I believe that every scientific experiment should be reproducible. Therefore, I’ve done my best to ensure that all of my papers are fully reproducible (with all results, not only the best ones). Besides, whenever I take time to reproduce others’ experiments, I share them with the community.
Stanford Neural Dependency Parsing Experiment
A fast reimplementation of Stanford neural parser in Lua/Torch7. Using a GPU, training takes only 1.5 hour instead of 8 hours of Stanford’s Java implementation. Nitty-gritty details of Chen and Manning (2014) are readily implemented. See this post for details.
Reinforcement Learning and Error Propagation (EACL 2017)
This codebase extends Stanford neural parser (written in Java) by adding reinforcement learning and measurement of error propagation. We found that reinforcement learning reduces error propagation and improves performance. The repo is hosted on Bitbucket.
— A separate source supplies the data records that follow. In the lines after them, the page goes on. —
C9H5N in P-1, pressurized to 1 GPa by SG4 → computed minimum vertical band gap 2.875 eV
In4Al2Sb3As3 in P-4m2, (001) biaxial strain, ε = +2.4% by PET-OMat-S (machine-learned potential) → strain energy 6.847 meV atom⁻¹, mean in-plane stress σ_∥ (positive = tensile) 1.448 GPa
monoclinic ZrO2 in P21/c, +3% shear strain between [010] and [100] by LAK (remark: doubtful) → hole effective mass (harmonic mean over directions) 2.590 mₑ
ramsdellite-type titanium dioxide, uniaxial strain ∥ [001]: -2.4% by HLE17 → computed minimum vertical band gap 2.663 eV [experimental value: unstrained TiO2 (anatase, I41/amd): smallest direct gap 3.5 eV]
Sr2Au6Ge in Fm-3m by PBEsol → formation enthalpy -0.46 eV atom⁻¹
WNi2 in Cmcm, +2% biaxial strain in the (001) plane by MS-PBEl → computed band gap 0.00 eV
AuAsS in Pca21, +3% biaxial strain in the (001) plane by rev-vdW-DF2 → computed minimum vertical band gap 0.670 eV
PdCuSb4 in P4/mmm by LDA → computed band gap 0.00 eV
Zn4N in Pm-3m by WC → DOS within ~0.2 eV of E_F 0.335 states/eV per atom
ordered Cs0.5Li0.5O4Br0.5Cl0.5 in R3m by r2SCAN (remark: doubtful) → hole effective mass (harmonic mean over directions) 4.726 mₑ
SrCa3O4 in Pm-3m by r2SCAN → formation enthalpy -3.14 eV atom⁻¹
C6H4BCl3N2Se in C2/m, at 6 GPa by rVV10 → cell volume per atom 11.5 Å³/atom [experimental value: C6H4BCl3N2Se (C2/m) at ambient pressure: volume 14.43 Å³/atom (296 K, diffraction)]
α-magnesium sesquicarbide, (001) biaxial strain, ε = +1% by r2SCAN (remark: doubtful) → hole effective mass (harmonic mean over directions) 1.232 mₑ
ZrGeO4 in I-4m2 by PBEsol → softest optical mode frequency at q = 0 (negative if unstable) 153.0 1/cm, average electronic part of the relative permittivity 4.448, static refractive index n(0) averaged over directions 2.109, birefringence (n_e − n_o) 0.020
Heusler UNi2In by PBEsol → a-axis length 6.380 Å, theoretical density 12.03 g/cc, mean nearest-neighbour distance 2.763 Å
BSiSbN4 in R3 by PET-OMat-S (machine-learned potential) → formation enthalpy -0.36 eV atom⁻¹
Simulation summary

At the r2SCAN level, the (221) surface of Cu2ZnSiSeS3 (Cm) shows a surface formation energy of 0.55 J/m^2.
According to r2SCAN+rVV10, the (21-31) surface of HoRh3Ge7 (R-3c) has a surface formation energy of 1.43 J/m^2.
At the r2SCAN level, the (101) face of SnGd (No. 63) shows a surface formation energy of 0.87 J/m^2.
According to r2SCAN, the (10-11) face of Mn3V3Si2 (No. 155) has a surface formation energy of 2.08 J/m^2.
At the r2SCAN level, the (0001) face of La5Se4I (No. 166) shows a surface formation energy of 0.37 J/m^2.
According to r2SCAN, the (001) face of Ga4LaCa2 (No. 71) has a surface formation energy of 0.52 J/m^2.
At the r2SCAN level, the (107) surface of Rh5Pt2 (I4/mmm) shows a surface formation energy of 2.07 J/m^2.
According to r2SCAN, the (103) surface of Hf3CN2 (Immm) has a surface formation energy of 1.79 J/m^2.
According to r2SCAN+rVV10, the (112) face of Sn4S5 (No. 87) has a surface formation energy of 0.34 J/m^2.
At the r2SCAN+rVV10 level, the (01-11) face of glaserite K1.5Na0.5SO4 shows a surface formation energy of 0.50 J/m^2.
According to r2SCAN, the (10-4) face of Pt2Y6C (No. 14) has a surface formation energy of 1.07 J/m^2.
At the r2SCAN level, the (01-11) face of ordered Rb1.5Na0.5CrO4 (No. 164) (NSP calculation) shows a surface formation energy of 0.32 J/m^2.
According to r2SCAN, the (001) face of BaLaCuO5B (No. 100) (remark: may be polar) has a surface formation energy of 0.92 J/m^2.
At the r2SCAN level, the (112) face of Ir3NiSi2 (No. 115) (NSP calculation) shows a surface formation energy of 2.19 J/m^2.
At the r2SCAN+rVV10 level, the (010) face of scandium sesquiselenide (No. 70) shows a surface formation energy of 0.61 J/m^2.
At the r2SCAN level, the (110) surface of LiNb2O5 (Cmcm) shows a surface formation energy of 0.85 J/m^2.
According to r2SCAN, the (11-1) face of ZrHfO (No. 14) has a surface formation energy of 2.11 J/m^2.
According to r2SCAN, the (111) face of AlU (No. 51) has a surface formation energy of 1.42 J/m^2.
According to r2SCAN, the (102) face of Cr5B3 (No. 140) (NSP calculation) has a surface formation energy of 3.50 J/m^2.
According to r2SCAN, the (010) face of Sc5CO5 (No. 12) has a surface formation energy of 1.11 J/m^2.
At the r2SCAN+rVV10 level, the (213) face of BeCu2GeTe4 (No. 82) (remark: may be polar) shows a surface formation energy of 0.61 J/m^2.
At the r2SCAN level, the (012) surface of C2N2 (Pbca) shows a surface formation energy of 0.05 J/m^2.
At the r2SCAN level, the (110) surface of CaFeSi2O6 (C2/c) shows a surface formation energy of 0.85 J/m^2.
According to r2SCAN, the (102) face of orthorhombic dicalcium stannide has a surface formation energy of 0.75 J/m^2.
At the r2SCAN+U level, the (110) face of nickel(II) antimonate (No. 136) shows a surface formation energy of 1.39 J/m^2.
At the r2SCAN level, the (210) face of CdSiN2 (No. 33) shows a surface formation energy of 1.82 J/m^2.
According to r2SCAN+rVV10, the (001) face of ZnErAsO (No. 129) has a surface formation energy of 1.03 J/m^2.
According to r2SCAN, the (010) face of Ho5SiS5 (No. 12) has a surface formation energy of 0.68 J/m^2.
According to r2SCAN+rVV10, the (010) face of ZnAg2SiS4 (No. 7) has a surface formation energy of 0.41 J/m^2.
At the r2SCAN level, the (11-23) face of Al3CuNb2 (No. 166) shows a surface formation energy of 2.31 J/m^2.
According to r2SCAN, the (105) face of Al4Co5Fe (No. 123) has a surface formation energy of 2.41 J/m^2.
At the r2SCAN level, the (0001) face of vanadium aluminium carbide MAX phase (No. 194) shows a surface formation energy of 2.50 J/m^2.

BabelFy is state-of-the-art software in word sense disambiguation and entity linking (as of 2016) but the source code is proprietary. One can only use it via an API, whether for a very limited amount of documents or with a fee. We attempted to reimplement BabelFy but didn’t have enough resources (time, RAM, CPU hours). We open the source code anyway with the hope that somebody will continue the work. CLIN 26 presentation – Github repo
Vietnamese Text Processing
- Tokenizer based on vnTokenizer
- POS tagger
- Rule-based named entity recognizer (NER) implemented in GATE
- Orthomatcher and Co-referencer for Vietnamese names
- Clause recognizer (incubating)
- Tool for annotating and linking in GATE
Lienkate is a Java library for parsing Vietnamese text using link grammar formalism but it can also parse an arbitrary language given a link grammar dictionary. In addition to basic features of a link grammar parser, it provides some utilities:
- Link grammar expression to automaton converter
- Deterministic parser for link grammar (incubating)